Tech magnate Elon Musk is grappling with a substantial setback to his wealth after a Delaware court ruled against the $55 billion compensation package that Tesla’s Board of Directors had approved for him.
The legal challenge to Musk’s compensation package was initiated by Tesla shareholder Richard J. Tornetta in April 2023, representing all company shareholders. Tornetta accused Musk and the board of breaching their fiduciary duties by granting the billionaire a performance-based equity-compensation plan valued at approximately $55 billion.
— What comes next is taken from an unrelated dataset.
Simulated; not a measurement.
{"material": "amorphous Si₀.₇Zr₀.₃O₂ on Ge", "family": "amorphous insulators on silicon, germanium and other cubic channels", "design": {"channel": "Ge", "host": "Si", "guest": "Zr", "share": 0.3, "nitrogen": 0}, "what": "one cell of amorphous Si₀.₇Zr₀.₃O₂", "formula": "Zr11O74Si26", "method": "Quenched from the melt with the learned potential PET-MAD, which also gave the vibrations, and relaxed with its cell in r²SCAN (our DFT code). The gap with vibrations is from one snapshot, so its difference from the gap at rest is noisy. A gap is at Γ. It passes over one filled level for every 20 anions, and up to as many empty ones that are spread over fewer than ten atoms. The optical permittivity is from r²SCAN in VASP.", "check_against_measurements": {"summary": "This method failed its check, against internal photoemission from one group on 12 channels and photoemission from seven groups on silicon. Between channels, a change in the insulator's conduction edge over the channel's valence edge was 0.68 eV off (root mean square), where 0.5 was allowed and predicting no change gives 0.70. A change of insulator was 0.69 eV off for electrons, against 0.64, and 0.87 for holes, against 0.92. Without silica, both were about twice as far off as predicting no change. Against internal photoemission, the conduction edges of insulators other than silica lay 0.5 eV too low on silicon, on average, and 0.5 eV too high on germanium. Barriers for holes were 0.7 eV too high on average, and Al₂O₃'s and HfO₂'s on silicon 0.9 to 2.3 eV too high. Nine of the alloy channels weren't compared, SiGe among them. The channel's gap, which the barrier for electrons subtracts, is unchecked, as are the density, the permittivity and the bonds.", "properties": {}}, "caveats": ["By our own rule, a cell is partly crystallised if its cations' strongest Bragg peak is over half a perfect crystal's. Glassy ones have 0.15 to 0.4 of it, and some lie between.", "The hybrid's gaps of these glasses can miss those of real films by about 2 eV either way. Silica's is 9.9 eV against a measured 8.9 (Afanas'ev and Stesmans, 2000)."], "quench_ps": 13.8, "partly_crystallised": false, "density_g_cm3": 2.992, "optical_permittivity_zz": 2.663, "gap_ev": {"r2scan": 5.127, "hse06": 6.327, "dielectric_dependent_pbe0": 8.408, "dielectric_dependent_pbe0_with_vibrations": 8.42}, "cations": {"Si": {"anions_around": 4.0, "median_bond_angstrom": 1.625}, "Zr": {"anions_around": 5.545, "median_bond_angstrom": 2.08}}, "largest_force_left_ev_angstrom": 0.044, "structure_from_learned_potential": {"lattice_angstrom": [[11.749, 0.0, 0.0], [0.0, 11.749, 0.0], [0.0, 0.0, 11.749]], "sites_fractional": [["Si", 0.1396, 0.3535, 0.2882], ["O", 0.8676, 0.818, 0.7228], ["Zr", 0.2725, 0.6887, 0.1352], ["O", 0.7409, 0.0756, 0.7099], ["O", 0.085, 0.2947, 0.1759], ["Si", 0.4833, 0.889, 0.6997], ["Si", 0.7429, 0.3397, 0.212], ["O", 0.039, 0.1868, 0.9943], ["O", 0.6695, 0.2451, 0.2786], ["O", 0.8953, 0.8911, 0.3138], ["O", 0.4334, 0.3363, 0.6689], ["Si", 0.3811, 0.3589, 0.2682], ["Zr", 0.2509, 0.3188, 0.7238], ["O", 0.6751, 0.9055, 0.4869], ["O", 0.1304, 0.3969, 0.9824], ["O", 0.1369, 0.1805, 0.7474], ["O", 0.4584, 0.9686, 0.5875], ["O", 0.8679, 0.5674, 0.124], ["O", 0.4037, 0.3605, 0.4027], ["Si", 0.5085, 0.5685, 0.2324], ["O", 0.3, 0.8511, 0.1221], ["O", 0.34, 0.4043, 0.8571], ["Si", 0.2667, 0.9786, 0.0892], ["Si", 0.7104, 0.5393, 0.3795], ["O", 0.6588, 0.2651, 0.7942], ["O", 0.1177, 0.72, 0.0481], ["O", 0.852, 0.2777, 0.1592], ["O", 0.8962, 0.9699, 0.5243], ["O", 0.2148, 0.9736, 0.6647], ["O", 0.4798, 0.9022, 0.3754], ["Si", 0.8042, 0.9072, 0.212], ["Zr", 0.4969, 0.4072, 0.5295], ["O", 0.3571, 0.1856, 0.7965], ["O", 0.4799, 0.2312, 0.9951], ["O", 0.1028, 0.5979, 0.8651], ["Si", 0.0529, 0.7111, 0.9314], ["Si", 0.6074, 0.9559, 0.3799], ["O", 0.2568, 0.6246, 0.6679], ["Zr", 0.8125, 0.6379, 0.6346], ["O", 0.8155, 0.783, 0.1492], ["O", 0.6771, 0.3886, 0.1], ["O", 0.7294, 0.5404, 0.5166], ["Zr", 0.8864, 0.1506, 0.0578], ["Si", 0.6713, 0.2024, 0.4107], ["O", 0.4657, 0.4413, 0.1991], ["O", 0.9307, 0.4654, 0.9243], ["Si", 0.0067, 0.1431, 0.7105], ["Si", 0.0645, 0.4663, 0.8856], ["Si", 0.8511, 0.6689, 0.2166], ["Zr", 0.1628, 0.0835, 0.3457], ["O", 0.6779, 0.9311, 0.2628], ["Si", 0.9967, 0.8688, 0.7359], ["O", 0.6176, 0.8629, 0.7168], ["O", 0.7562, 0.6511, 0.314], ["Zr", 0.4952, 0.2888, 0.8389], ["Si", 0.7683, 0.1781, 0.798], ["Si", 0.1302, 0.2746, 0.0473], ["O", 0.385, 0.0521, 0.0876], ["Si", 0.3872, 0.9394, 0.4713], ["O", 0.9916, 0.1013, 0.3591], ["O", 0.7808, 0.1429, 0.9309], ["O", 0.1834, 0.034, 0.1868], ["O", 0.4229, 0.77, 0.6748], ["O", 0.3351, 0.5799, 0.0146], ["O", 0.5969, 0.5938, 0.1262], ["O", 0.0627, 0.8183, 0.8447], ["O", 0.9679, 0.6748, 0.2963], ["O", 0.5728, 0.5424, 0.357], ["O", 0.1704, 0.252, 0.3733], ["O", 0.6264, 0.3027, 0.4928], ["O", 0.0695, 0.8209, 0.6207], ["O", 0.0597, 0.4578, 0.3356], ["O", 0.0809, 0.6366, 0.4723], ["Zr", 0.2759, 0.0359, 0.811], ["O", 0.1115, 0.9305, 0.4475], ["O", 0.2131, 0.4041, 0.5826], ["Zr", 0.9695, 0.8221, 0.4397], ["O", 0.3082, 0.043, 0.4282], ["O", 0.9919, 0.007, 0.7465], ["O", 0.1822, 0.6403, 0.2688], ["O", 0.9495, 0.5637, 0.659], ["O", 0.8465, 0.0059, 0.1293], ["O", 0.429, 0.6033, 0.8104], ["O", 0.1025, 0.4151, 0.7631], ["O", 0.901, 0.2164, 0.7648], ["O", 0.2952, 0.8367, 0.5053], ["O", 0.5908, 0.0913, 0.4045], ["O", 0.8433, 0.7445, 0.5198], ["O", 0.4657, 0.5645, 0.5907], ["Si", 0.3945, 0.6386, 0.6811], ["Si", 0.1818, 0.8909, 0.5623], ["O", 0.2153, 0.9897, 0.9604], ["O", 0.2564, 0.412, 0.2436], ["O", 0.9956, 0.1583, 0.5738], ["O", 0.525, 0.4602, 0.946], ["Si", 0.3968, 0.5193, 0.9123], ["O", 0.9147, 0.6858, 0.9402], ["Si", 0.0783, 0.5952, 0.3397], ["Si", 0.9186, 0.1, 0.4731], ["Zr", 0.1235, 0.5408, 0.6202], ["Si", 0.8602, 0.5679, 0.9852], ["O", 0.4134, 0.6619, 0.2361], ["O", 0.7277, 0.5515, 0.949], ["O", 0.4204, 0.9507, 0.8056], ["O", 0.7694, 0.4351, 0.3098], ["Si", 0.6297, 0.4979, 0.0329], ["O", 0.2595, 0.2304, 0.0371], ["O", 0.3965, 0.2341, 0.213], ["Zr", 0.7511, 0.9285, 0.6331], ["Si", 0.3842, 0.1886, 0.0835], ["O", 0.7973, 0.1626, 0.4543]]}, "structure_after_r2scan": {"lattice_angstrom": [[11.556, 0.641, -0.018], [0.641, 11.95, -0.202], [-0.018, -0.202, 11.765]], "sites_fractional": [["Si", 0.1334, 0.3629, 0.2543], ["O", 0.8732, 0.8413, 0.7178], ["Zr", 0.2616, 0.6903, 0.1389], ["O", 0.7371, 0.075, 0.7194], ["O", 0.0727, 0.3457, 0.1312], ["Si", 0.5034, 0.8618, 0.6858], ["Si", 0.7515, 0.342, 0.2257], ["O", 0.0451, 0.1742, 0.996], ["O", 0.6654, 0.2694, 0.2917], ["O", 0.8963, 0.9023, 0.3125], ["O", 0.4218, 0.2839, 0.6829], ["Si", 0.3828, 0.3565, 0.2649], ["Zr", 0.2442, 0.3082, 0.7425], ["O", 0.6794, 0.9373, 0.468], ["O", 0.1409, 0.3528, 0.9187], ["O", 0.1387, 0.1748, 0.7446], ["O", 0.4708, 0.9455, 0.5803], ["O", 0.8738, 0.5746, 0.1269], ["O", 0.3804, 0.3591, 0.4003], ["Si", 0.5003, 0.5642, 0.2445], ["O", 0.3072, 0.8407, 0.1123], ["O", 0.3503, 0.4079, 0.8572], ["Si", 0.2775, 0.9707, 0.0869], ["Si", 0.7102, 0.5512, 0.3835], ["O", 0.6571, 0.271, 0.8038], ["O", 0.1068, 0.72, 0.0451], ["O", 0.8603, 0.2564, 0.1816], ["O", 0.899, 0.9797, 0.5263], ["O", 0.2285, 0.9641, 0.6616], ["O", 0.4834, 0.9243, 0.3593], ["Si", 0.8078, 0.9162, 0.2062], ["Zr", 0.4423, 0.3836, 0.5526], ["O", 0.3473, 0.1768, 0.827], ["O", 0.4882, 0.209, 0.0015], ["O", 0.1047, 0.5798, 0.8679], ["Si", 0.0457, 0.7018, 0.9272], ["Si", 0.603, 0.9852, 0.3637], ["O", 0.2511, 0.644, 0.6759], ["Zr", 0.8023, 0.6759, 0.6332], ["O", 0.8077, 0.7879, 0.1552], ["O", 0.6969, 0.3906, 0.1061], ["O", 0.7437, 0.57, 0.516], ["Zr", 0.8951, 0.1393, 0.0628], ["Si", 0.6558, 0.2187, 0.4171], ["O", 0.4709, 0.4367, 0.2134], ["O", 0.9331, 0.463, 0.9294], ["Si", 0.0106, 0.1373, 0.712], ["Si", 0.0557, 0.4569, 0.8649], ["Si", 0.8415, 0.6744, 0.2222], ["Zr", 0.1571, 0.0835, 0.3412], ["O", 0.6776, 0.9655, 0.2464], ["Si", 0.0054, 0.8705, 0.7333], ["O", 0.6458, 0.8236, 0.6816], ["O", 0.7403, 0.6565, 0.3092], ["Zr", 0.4924, 0.2766, 0.8519], ["Si", 0.7691, 0.1766, 0.8052], ["Si", 0.1301, 0.2683, 0.0266], ["O", 0.3932, 0.0389, 0.0979], ["Si", 0.3919, 0.9384, 0.4649], ["O", 0.9839, 0.1059, 0.3612], ["O", 0.7865, 0.1433, 0.937], ["O", 0.1836, 0.0262, 0.1837], ["O", 0.4427, 0.7483, 0.6713], ["O", 0.3271, 0.5675, 0.0295], ["O", 0.5817, 0.5888, 0.1353], ["O", 0.0613, 0.8009, 0.839], ["O", 0.9536, 0.679, 0.3096], ["O", 0.5715, 0.5513, 0.365], ["O", 0.1541, 0.2488, 0.3222], ["O", 0.5996, 0.3115, 0.508], ["O", 0.0817, 0.8256, 0.6148], ["O", 0.0568, 0.4649, 0.3245], ["O", 0.0852, 0.6305, 0.4752], ["Zr", 0.2929, 0.0251, 0.8082], ["O", 0.1139, 0.928, 0.4422], ["O", 0.2469, 0.4146, 0.6062], ["Zr", 0.9734, 0.8281, 0.4369], ["O", 0.2993, 0.0468, 0.4403], ["O", 0.0085, 0.0061, 0.7513], ["O", 0.1672, 0.6483, 0.2691], ["O", 0.9528, 0.6058, 0.6704], ["O", 0.8624, 0.9932, 0.1166], ["O", 0.4146, 0.6132, 0.8328], ["O", 0.0783, 0.4176, 0.7333], ["O", 0.8973, 0.2118, 0.7685], ["O", 0.311, 0.8356, 0.4909], ["O", 0.5736, 0.1185, 0.3951], ["O", 0.8401, 0.7737, 0.5165], ["O", 0.4585, 0.5327, 0.6234], ["Si", 0.3907, 0.6338, 0.6982], ["Si", 0.1911, 0.8894, 0.5553], ["O", 0.2335, 0.9846, 0.9551], ["O", 0.2552, 0.4086, 0.2232], ["O", 0.9952, 0.1549, 0.576], ["O", 0.5302, 0.4542, 0.9551], ["Si", 0.3979, 0.5177, 0.922], ["O", 0.9063, 0.6814, 0.9362], ["Si", 0.0741, 0.596, 0.341], ["Si", 0.913, 0.1056, 0.477], ["Zr", 0.1256, 0.5551, 0.6292], ["Si", 0.8571, 0.5724, 0.9896], ["O", 0.3939, 0.6572, 0.2513], ["O", 0.7227, 0.5556, 0.9616], ["O", 0.4488, 0.9349, 0.7953], ["O", 0.7801, 0.4406, 0.3181], ["Si", 0.6325, 0.4961, 0.0412], ["O", 0.2617, 0.2206, 0.0506], ["O", 0.4134, 0.2297, 0.2136], ["Zr", 0.7522, 0.9413, 0.6167], ["Si", 0.393, 0.1734, 0.0899], ["O", 0.7835, 0.1693, 0.4658]]}, "run_times": ["r²SCAN and HSE06 on the channel's crystal in our DFT code (8 atoms): 44 s on 16 vCPUs (Intel Xeon).", "melt, quench and vibrations of the glass with PET-MAD, 6 runs (111 atoms): 1,100 to 2,789 s each on 4 vCPUs (AMD EPYC, Intel Xeon).", "r²SCAN relaxation of the glass in our DFT code, 6 runs (111 atoms): 137 to 367 s each on 16 vCPUs (AMD EPYC, Intel Xeon).", "levels of the glass in our DFT code, once with HSE06 and twice with dielectric-dependent PBE0, 6 runs (111 atoms): 236 to 490 s each on 16 vCPUs (AMD EPYC, Intel Xeon).", "melt and quench of the insulator on the channel with PET-MAD, 10 runs (236 atoms): 626 to 1,889 s each on 16 vCPUs (AMD EPYC, Intel Xeon).", "r²SCAN relaxation of the stack in our DFT code, 10 runs (236 atoms): 250 to 776 s each on 16 vCPUs (AMD EPYC, Intel Xeon)."]}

In the Post Trial Opinion issued by Chancellor Kathleen St. Jude McCormick, who presided over the case, the judge characterized the plan as “the largest potential compensation opportunity ever observed in public markets by multiple orders of magnitude.” She highlighted that the total amount would be “250 times larger than the contemporaneous median peer compensation plan.”
Flawed Approval Process:
In the court’s ruling, McCormick pointed out significant flaws in the approval process:
“The process leading to the approval of Musk’s compensation plan was deeply flawed. Musk had extensive ties with the persons tasked with negotiating on Tesla’s behalf, including a 15-year relationship with the compensation committee chair, Ira Ehrenpreis. Antonio Gracias, another compensation committee member, had business relationships with Musk spanning over two decades, as well as a personal relationship that included regular vacations with Musk’s family. The working group involved management members beholden to Musk, such as General Counsel Todd Maron, who was Musk’s former divorce attorney.”
McCormick added that Musk and his team failed to demonstrate that the compensation plan was fair during the five-day trial.
Musk’s Reaction:
Responding to the ruling, Musk, in a public post via his X handle, suggested that incorporating Tesla in Delaware was a mistake. He urged against incorporating companies in the state of Delaware and recommended Nevada or Texas for those who prefer shareholder decision-making. Additionally, Musk is contemplating changing Tesla’s state of incorporation, raising the possibility of relocating it to Texas, where the company’s physical headquarters are located.
Implications of the Ruling:
The court’s decision leaves Elon Musk’s financial future uncertain. With a net worth of approximately $51.1 billion, the blocked compensation options represent one of his most valuable assets. Without them, his net worth could drop to $154.3 billion, making him the third-richest person globally, according to the Bloomberg Billionaires Index, after spending the past few years at the top.